7.2. Summary and Outlook

The primary objective of this study was to develop a mixed reality (MR)-based game centered on sustainability, with the specific aim of reducing food waste and raising public awareness of this global issue. To help players understand the carbon emissions generated throughout bread production, a carbon footprint scoring system was designed and embedded into the gameplay experience.

The concept of integrating blended learning with MR game interaction emerged from insights gained through literature reviews and expert interviews in interaction design. This approach enables players to explore and understand fundamental sustainability principles through both online and offline learning experiences. The study creatively demonstrates how sustainability concepts can be effectively incorporated into digital gaming environments, allowing gamers to grasp how bread production impacts the environment.

This research represents a significant forward in the application of MR technology to sustainability education.
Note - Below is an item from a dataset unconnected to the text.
a-SiO<sub>2</sub> with OH coverage of 4.1 nm⁻², surface Si atom (bonded to 3 O, and to O of the adsorbate; 1.8 Å below the adsorbate-free surface's top heavy atom) beside the adsorbed product of the step OH* + CF3COOH → O2CCF3* + H2O, surface coverage 0.69 nm⁻²; r²SCAN+rVV10 (remark: one small patch, and a learned potential made the glass; the surface is metastable, as it has a lower form; the product may have lower forms); d<sub>min</sub>(Si–O) 1.59 Å; length of the longest silicon–oxygen bond 1.63 Å; Si(surface)-O(adsorbate) bond distance 1.67 Å
Ru(0001), with a full layer of H in fcc hollows, Si atom (in C9H24NO3Si, which has no bond to the surface; bonded to 3 O and C) of reacted (3-aminopropyl)triethoxysilane (turned into C9H24NO3Si (with H from the slab, with no bond to the surface)), coverage 0.63 per nm²; r²SCAN+rVV10 (remark: other products may be lower); d<sub>min</sub>(Si–O) 1.62 Å; length of the longest silicon–oxygen bond 1.65 Å; bond distance R(Si–C) 1.86 Å; height above the topmost non-hydrogen atom of the adsorbate-free surface 4.9 Å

Calculated properties

DFT-r2SCAN gives Y₃TaS₇ (space group No. 63) an E_f of -1.92 eV atom⁻¹.
SevenNet-l3i5 (machine-learned potential) predicts that ordered Hg₀.₂Cd₀.₈Se₀.₂Te₀.₈ (space group No. 160) (under biaxial strain of +1.5% in the (0001) plane) has an E_strain of 3.139 meV per atom and a mean in-plane stress σ∥ (positive = tensile) of 0.935 GPa.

Focusing on the dynamics of food waste generation within Macau’s local baking industry, the study systematically structured the sustainability theory framework and integrating Life Cycle Assessment (LCA) and carbon footprint analysis. Field observations conducted in typical local bakeries revealed that, despite Macau’s considerable daily waste of bread, businesses often employ “waste marketing” strategies to attract customers, which highlights the need for more sustainable production and consumption practices.

This study innovatively designed a bread carbon footprint map by synthesizing extensive literature and quantifying carbon flow data across Macau’s stages of raw material procurement, production energy consumption, logistics distribution, and waste disposal stages. It documented the local carbon footprints and introduced mixed reality (MR) technology into the food waste domain, resulting in the development of a “Carbon Footprint Visualization” interactive game engine. This system enables blended learning scenarios—such as manipulating a rolling pin to strike virtual dough and observe changes in carbon equivalent—while integrating problem-oriented gamification mechanisms. The model incorporates the Technology Acceptance Model (TAM), followed by comprehensive feasibility assessments via questionnaires and semi-structured evaluations measuring cognitive load and situational immersion.